KBL Healthcare Acquisition Corp. III completed its IPO on July 23, 2007, selling 15,000,000 units at $8.00 per unit. The gross proceeds totaled $120 million, up from the $100 million that the company was looking to raise when it filed its initial S-1 on March 16, 2007. A total of $116,650,000, equal to $7.78 per common share, has been placed into an escrow account. This balance includes $3.6 million deferred by the underwriters, which will be paid when the company completes an acquisition, and $2.075 million from the sale of units to certain of the insiders. In the event that the company is liquidated, neither the underwriter nor the insiders will receive any of the funds placed into the escrow account.
Up to $1,950,000 of interest earned on the trust fund balance can be used to fund expenses related to investigating and selecting a target business and other working capital requirements.
Each unit consists of one share of common stock and a warrant to purchase one additional share at $6.00 per share.

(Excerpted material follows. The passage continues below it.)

SevenNet-l3i5+D3(BJ) (machine-learned potential) predicts that MnFe2Al in No. 166 (ε_biax = +2% in the (11-20) plane) has a volume per atom of 11.4 Å³ per atom. DFT-PBE predicts that TaC in No. 194 (at the lattice parameters of TaN) has a near-Fermi-level density of states (DOS, window half-width ≈ 0.2 eV) of 0.622 states/eV per atom and a Fermi velocity averaged over the Fermi surface of 4.516 10⁵ m/s. EAM (force field) predicts that Co5Ag6Cu in No. 156 (remark: without LO-TO splitting) has a highest Γ-point phonon frequency of 275 cm⁻¹. DFT-PBEsol gives MoReS2Te2 in No. 44 (ε_biax = +1% in the (001) plane) an elastic strain energy of 1.016 meV per atom and an average in-plane normal stress (+ tensile, − compressive) of 0.664 GPa. DFT-PBEsol predicts that HfV3O8 in No. 10 has a density of 6.137 g/cc, an average nearest-neighbor distance ⟨dNN⟩ of 1.917 Å, an a-axis lattice constant of 4.588 Å, a unit-cell parameter b of 2.935 Å, a cell length c of 9.228 Å and a β angle of the conventional unit cell of 90.28 degrees. Measurements on BaZrO3 (cubic perovskite, Pm-3m) at ambient pressure find a smallest direct gap of 5.3 eV (Gamma-Gamma). GW (G₀W₀@PBE) predicts that cubic perovskite BaZrO3 (P = 1.5 GPa) has a calculated lowest direct band-gap energy E_dir of 4.850 eV. PET-OMAD-S (machine-learned potential) gives YLuO3 in P3m1 (-1% biaxial strain in the (0001) plane) a volume per atom of 12.8 Å³ per atom. DFT-r2SCAN predicts that LuYAl2O6 in No. 44 has a me* of 0.80 m_0.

Warrant terms: Each warrant will become exercisable on the later of the completion of a business combination with a target business and July 19, 2008. The warrants will expire at 5:00 p.m., New York City time, on July 19, 2011, or earlier upon redemption.
KBL Healthcare Acquisition Corp. II will be focusing its acquisition efforts in the healthcare industry.
The securities are listed on the AMEX. The units (KHA-U) closed at $8.12 today. The common shares (KHA) and warrants (KHA-WT) are not yet trading.